First, while President Bush's rhetoric has compared Zarqawi to powerful dictators, Zarqawi's group, al-Qaeda in Iraq, is only a small player in the armed insurgency in Iraq. According to a January 2005 estimate by Iraqi intelligence service director General Mohamed Abdullah Shahwani, Zarqawi's group is a mere sliver of the non-Baathist insurgency, while Baathists make up the majority of armed insurgents. Zarqawi is too small to take control militarily of Iraq.
Second, Zarqawi is too unpopular to win an election. Zarqawi's group has declared "war against Shi'ites in all of Iraq," and Shi'ites make up 60% of the Iraqi population. Zarqawi's small group is no match for 16 million Shi'ites.
Third, Zarqawi has also alienated Sunnis. Most Iraqis -- including Sunni insurgent groups -- regard his methods of violence as repulsive. In response to the September 14th attacks that killed 112 Shiite day laborers, influential Sunni clerics in Iraq who have generally supported a Sunni insurgency, such as Sheikh Mahmud al-Sumaidaei, leader of the Association of Muslim Scholars, strongly condemned Zarqawi. In 2004, during the build up to the siege in Fallujah, the Washington Post described how local insurgents in Fallujah who had been allied with Zarqawi had turned against him. Abu Abdalla Dulaimy, the military commander of the First Army of Mohammad, for example, said of Zarqawi, "He is mentally deranged, has distorted the image of the resistance and defamed it."
Fourth, Zarqawi isn't even Iraqi; he's a foreign opportunist originally from Jordan.
All the facts point to the conclusion that Zarqawi cannot and will not realistically take over Iraq. By making Zarqawi the face of the opposition, however, the White House is distracting us from the significant, real and widespread non-violent Iraqi opposition. According to a recent poll conducted by the British Ministry of Defense, 82 percent of Iraqis are "strongly opposed" to the presence of coalition troops. On April 9, 2005, 300,000 Iraqis marched in Baghdad in one of the largest political demonstrations of the past two years to demand the withdrawal of all U.S. and foreign troops. The protest was attended mostly by Shi'ites, which is noteworthy as Shi'ites have the most to gain by the U.S.-backed Shi'ite-dominated government.

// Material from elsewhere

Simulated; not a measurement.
{"material": "amorphous Ta₀.₆Pr₀.₄O₂.₁ on 4H-SiC", "family": "amorphous insulators on GaN and silicon carbide", "design": {"channel": "4H-SiC", "host": "Ta", "guest": "Pr", "share": 0.4, "nitrogen": 0}, "what": "one periodic stack of amorphous Ta₀.₆Pr₀.₄O₂.₁ and 4H-SiC(0001), with two interfaces", "formula": "Pr12Ta18C120H24O75Si120", "method": "Quenched from the melt with the learned potential PET-MAD, and partly relaxed in r²SCAN (our DFT code) with the channel's inner planes held. The barriers use this stack's line-up, HSE06 edges for the channel, and dielectric-dependent PBE0 edges for the vibrating glass. The channel is two mirrored halves, whose backs are capped with hydrogen and face each other across a gap.", "check_against_measurements": {"summary": "Barriers for holes were compared with 18 photoemission values from three groups, mostly of simple oxides on GaN. A change of insulator within one group's values was 0.63 eV off, against 1.03 eV for predicting no change, but among the metal oxides alone it was hardly better than predicting no change. Barriers for electrons failed the same check (1.6 eV off, no better than no change), and oxynitrides, the interface's own dipole and the other properties are unchecked.", "properties": {"barrier for holes": {"bar": "missed, with an error in a change of 0.63 eV, where 0.5 was allowed and predicting no change gives 1.03", "least_change_taken_as_resolved": "0.65 eV"}}, "failed": {"barrier for electrons": "an error in a change of 1.63 eV, against a bar of 0.50 and 1.60 for predicting no change"}}, "caveats": ["The learned potential treated Pr as La. DFT has Pr with its 4f shell in the core, so the edges leave out any 4f levels.", "The hybrid's gaps of these glasses can miss those of real films by about 2 eV either way. Silica's is 9.9 eV against a measured 8.9 (Afanas'ev and Stesmans, 2000), and MgO's barriers on GaN are 2.3 eV for holes and 0.1 for electrons, against a measured 1.2 and 2.8 (Supardan and colleagues, 2019)."], "caution": "Some of these results are doubtful; see the notes after them.", "quench_ps": 13.8, "barriers_ev": {"electrons": 0.406, "holes": 2.323}, "r2scan_gap_at_one_k_point_ev": 2.435, "largest_force_left_ev_angstrom": 0.43, "structure_from_learned_potential": {"lattice_angstrom": [[9.228, 5.328, 0.0], [-9.228, 5.328, 0.0], [0.0, 0.0, 45.431]], "sites_fractional": [["Si", 0.9994, 0.5001, 0.6029], ["Si", 0.1665, 0.8352, 0.6032], ["Si", 0.0016, 0.0031, 0.6043], ["Si", 0.1642, 0.3365, 0.6031], ["Si", 0.3328, 0.6681, 0.6016], ["Si", 0.3354, 0.1706, 0.605], ["Si", 0.4997, 0.502, 0.6025], ["Si", 0.6671, 0.8335, 0.6023], ["Si", 0.4947, 0.9968, 0.6018], ["Si", 0.6702, 0.3365, 0.6023], ["Si", 0.8322, 0.6654, 0.603], ["Si", 0.8294, 0.1644, 0.6053], ["C", 0.1657, 0.6674, 0.5894], ["C", 0.3311, 0.002, 0.5894], ["C", 0.1681, 0.1703, 0.5905], ["C", 0.3323, 0.5009, 0.5891], ["C", 0.5001, 0.8331, 0.5886], ["C", 0.5018, 0.3358, 0.59], ["C", 0.6671, 0.6671, 0.5891], ["C", 0.8335, 0.001, 0.5901], ["C", 0.6639, 0.1653, 0.5899], ["C", 0.8355, 0.5019, 0.5887], ["C", 0.9994, 0.8342, 0.5902], ["C", 0.9962, 0.3321, 0.5899], ["Si", 0.1662, 0.6667, 0.5476], ["Si", 0.3327, 0.0007, 0.5478], ["Si", 0.1669, 0.1673, 0.5484], ["Si", 0.333, 0.4999, 0.5475], ["Si", 0.5002, 0.8333, 0.5473], ["Si", 0.5, 0.3335, 0.5481], ["Si", 0.6669, 0.6667, 0.5476], ["Si", 0.8335, 0.0005, 0.5482], ["Si", 0.6663, 0.1664, 0.548], ["Si", 0.8339, 0.5004, 0.5475], ["Si", 0.9999, 0.8336, 0.5482], ["Si", 0.9989, 0.3326, 0.5481], ["C", 0.1667, 0.5, 0.534], ["C", 0.3333, 0.8333, 0.534], ["C", 0.1667, 1.0, 0.534], ["C", 0.3333, 0.3333, 0.534], ["C", 0.5, 0.6667, 0.534], ["C", 0.5, 0.1667, 0.534], ["C", 0.6667, 0.5, 0.534], ["C", 0.8333, 0.8333, 0.534], ["C", 0.6667, 1.0, 0.534], ["C", 0.8333, 0.3333, 0.534], ["C", 0.0, 0.6667, 0.534], ["C", 0.0, 0.1667, 0.534], ["Si", 0.1667, 0.5, 0.4924], ["Si", 0.3333, 0.8333, 0.4924], ["Si", 0.1667, 1.0, 0.4924], ["Si", 0.3333, 0.3333, 0.4924], ["Si", 0.5, 0.6667, 0.4924], ["Si", 0.5, 0.1667, 0.4924], ["Si", 0.6667, 0.5, 0.4924], ["Si", 0.8333, 0.8333, 0.4924], ["Si", 0.6667, 1.0, 0.4924], ["Si", 0.8333, 0.3333, 0.4924], ["Si", 0.0, 0.6667, 0.4924], ["Si", 0.0, 0.1667, 0.4924], ["C", 0.1667, 0.6667, 0.4785], ["C", 0.3333, 0.0, 0.4785], ["C", 0.1667, 0.1667, 0.4785], ["C",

Opposition to U.S. military presence has also caught on in the Iraqi parliament. In June 2005, more than 100 members of the parliament, or more than one-third, signed a letter calling for "the departure of the occupation." In mid-September 2005, the 18-member National Sovereignty Committee in the Iraqi parliament issued a unanimous report calling for an end to the U.S. occupation.

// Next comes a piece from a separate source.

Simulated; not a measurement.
{"material": "amorphous Si₉₀B₁₀ oxynitride with 25% N", "nominal_atomic_percent": {"B": 3.66, "N": 15.85, "O": 47.56, "Si": 32.93}, "how_its_cells_were_made": "The learned potential PET-MAD-S 1.6 cooled 6 melts of about 99 atoms (starting temperature 4100 to 4500 K) at 110 to 120 K/ps, with its pressure corrected to DFT's, to 45% of their starting temperature, and then to 300 K in a few ps. VASP, in r²SCAN+rVV10 without spin, then relaxed each glass's atoms and volume at 0 K. Springs kept the hot anions from pairing. So fast a quench leaves more disorder than a real glass has, and the composition may really crystallise or unmix.", "cell": "Number 2 of 6. One cell's values scatter about the glass's.", "atoms_in_the_cell": {"B": 4, "N": 16, "O": 48, "Si": 33}, "structure": {"method": "A learned potential's quench, last relaxed in r²SCAN+rVV10 by our DFT code.", "cubic_cell_side_angstrom": 11.349, "positions_angstrom": {"B": [[8.89, 10.08, 11.07], [8.26, 8.14, 4.51], [6.54, 8.62, 3.23], [7.76, 4.06, 9.13]], "N": [[9.84, 4.37, 0.85], [6.33, 1.38, 9.94], [7.8, 1.99, 5.54], [6.87, 7.01, 0.2], [9.24, 4.09, 9.35], [8.48, 8.73, 11.02], [6.18, 8.9, 6.65], [2.68, 5.14, 1.68], [4.5, 5.93, 10.86], [7.11, 3.28, 8.09], [4.67, 3.51, 9.64], [0.6, 2.97, 2.1], [0.13, 2.61, 10.61], [2.49, 7.36, 0.65], [8.15, 9.57, 4.86], [2.4, 2.33, 8.74]], "O": [[5.1, 6.49, 7.45], [6.0, 0.0, 5.42], [3.08, 4.85, 7.84], [1.36, 9.38, 8.12], [10.41, 10.34, 8.97], [2.6, 2.51, 0.9], [9.03, 7.05, 1.85], [4.76, 6.86, 2.15], [0.68, 9.31, 10.77], [2.9, 3.36, 3.65], [8.28, 10.96, 10.29], [9.78, 11.19, 6.51], [9.44, 3.0, 3.33], [11.22, 6.86, 0.57], [0.03, 1.21, 8.17], [8.86, 2.07, 11.0], [2.5, 9.14, 5.74], [2.91, 11.27, 7.32], [8.75, 1.21, 8.35], [4.39, 4.45, 5.66], [8.36, 7.13, 8.9], [3.83, 8.78, 8.03], [0.63, 7.3, 5.31], [0.34, 3.84, 8.24], [10.93, 7.68, 9.21], [10.78, 5.35, 2.86], [9.9, 10.51, 0.59], [9.66, 0.49, 4.05], [7.07, 8.97, 2.01], [0.89, 0.43, 0.75], [7.19, 7.56, 3.88], [0.65, 9.22, 1.74], [10.04, 8.31, 6.97], [2.54, 7.5, 3.51], [9.37, 7.36, 4.68], [4.81, 1.77, 7.62], [6.04, 8.19, 9.27], [3.0, 6.58, 5.9], [5.09, 2.27, 4.5], [5.66, 9.37, 3.9], [2.87, 2.23, 6.01], [10.81, 9.57, 4.8], [2.22, 4.72, 10.27], [10.14, 5.82, 7.44], [7.24, 1.33, 3.3], [9.57, 3.31, 6.83], [7.0, 4.72, 10.04], [5.88, 4.58, 0.95]], "Si": [[6.38, 1.37, 4.71], [2.19, 7.67, 5.1], [5.72, 2.39, 8.83], [10.17, 5.98, 1.46], [3.22, 1.5, 7.43], [8.22, 2.46, 7.09], [9.77, 7.22, 8.15], [9.54, 10.55, 5.03], [10.6, 8.09, 5.44], [5.51, 4.51, 10.68], [0.72, 2.44, 8.98], [9.85, 3.37, 10.81], [7.91, 1.14, 10.04], [6.42, 9.78, 5.34], [5.34, 8.12, 7.77], [1.01, 2.09, 0.67], [5.54, 6.21, 0.87], [3.11, 6.75, 2.22], [3.8, 3.1, 4.98], [7.94, 7.96, 1.1], [0.98, 8.03, 0.66], [10.49, 3.79, 2.39], [2.74, 9.66, 7.28], [0.13, 10.39, 0.72], [2.28, 3.55, 2.18], [3.1, 3.89, 9.13], [2.89, 5.72, 0.01], [10.1, 0.26, 7.99], [10.18, 4.3, 7.95], [7.36, 7.77, 10.05], [0.17, 9.17, 9.13], [8.66, 1.77, 4.01], [3.97, 5.61, 6.73]]}}, "density": {"method": "The volume that VASP's r²SCAN+rVV10 gave after the learned potential's quench.", "known_error": "It was 4% from the measured density (root mean square) in 45 oxide glasses and dense films.", "g_per_cm3": 2.23}, "thermal_conductivity": {"method": "Calculated by the harmonic theory of Allen and Feldman, in r²SCAN+rVV10 without spin, by our plane-wave PAW DFT code. That relaxed the cell's atoms again at its volume, to 0.003 eV/Å, and found its force constants by perturbation theory, at 500 eV and Γ. They were interpolated to 4×4×4 wavevectors, with the long-ranged forces of the Born charges. A mode's diffusivity sums its couplings to the others by the heat flux, and we gave that sum's delta function a Gaussian's standard deviation of 1.6 meV, which is four spacings of the lower half of the modes. The modes have Bose–Einstein statistics, and the structure is frozen at every temperature. Anharmonicity, the long free paths of sound waves, any electrons' heat and a film's interfaces are left out.", "known_error": "It usually reads low, and it failed its check on films. For about 55 bulk oxide glasses at room temperature, it gave a median 0.8 of the measured value, and 0.65 to 1.1 for eight in ten. About a quarter of those were measured as diffusivities, which we multiplied by our own heat capacities. For 19 oxide and nitride films the median was 0.8 too, but that range was 0.5 to 1.6, and it predicted the changes between one laboratory's films no better than assuming none. In–Zn and In–Ga–Zn oxides read 0.45 to 0.75, and no oxide of Hf or Zr could be checked. Other temperatures are nearly unchecked, and the cold values can be much lower still, as Si₃N₄'s was at 100 K.", "at_300_k_w_per_m_k": 0.926, "along_x_y_and_z_at_300_k_w_per_m_k": [0.934, 1.05, 0.793], "by_temperature_w_per_m_k": {"100 K": 0.431, "150 K": 0.619, "200 K": 0.753, "250 K": 0.852, "300 K": 0.926, "400 K": 1.03, "500 K": 1.1, "600 K": 1.14}}, "dielectric_response": {"method": "Perturbation theory in r²SCAN+rVV10 by our DFT code, on a shifted 2×2×2 mesh, with the ions' part from the harmonic modes at Γ. One soft mode can dominate that part in a cell.", "known_error": "These weren't themselves checked against measurements. In 356 oxide cells both constants were a median 2% above those of a method in VASP, whose static constant erred by about 25% against measured oxides. That one was 1.6 to 1.8 times too high for five of nine films with much La or Zr, and only 0.4 to 0.6 of the four highest measured constants, those of Nb₂O₅, SrTa₂O₆, LaLuO₃ and a bismuth borate.", "electronic_dielectric_constant": 2.41, "static_dielectric_constant": 4.32, "mean_born_charges_e": {"B": 2.07, "N": -1.95, "O": -1.67, "Si": 3.13}}, "run_times": ["r²SCAN+rVV10 relaxation, perturbation theory with a field and Allen–Feldman sums in our DFT code (101 atoms): 405 s on 16 vCPUs (AMD EPYC)."]}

Opposition to the occupation has taken hold in the United States too. The ABC/Washington Post poll has surveyed public opinion on the war regularly since March 2003. Responses to all pertinent key questions clearly show eroding support for the war. Support for the President's handling of Iraq has steadily fallen; belief that the war was worth fighting has fallen; belief that the number of U.S. casualties is an acceptable cost of the war has steadily fallen; belief that the war has contributed to U.S. long-term security has steadily fallen; and support for keeping forces in Iraq has steadily fallen. There are no exceptions to this trend.
Congress and the American public must not be distracted by the White House's latest scare campaign. Now is the time for serious discussions in policy circles on how best enact a withdrawal of U.S. troops from Iraq. Congress could start by passing House Joint Resolution 55, a bipartisan bill that requires the President to produce an exit plan and the United States to begin withdrawing troops no later than the end of 2006.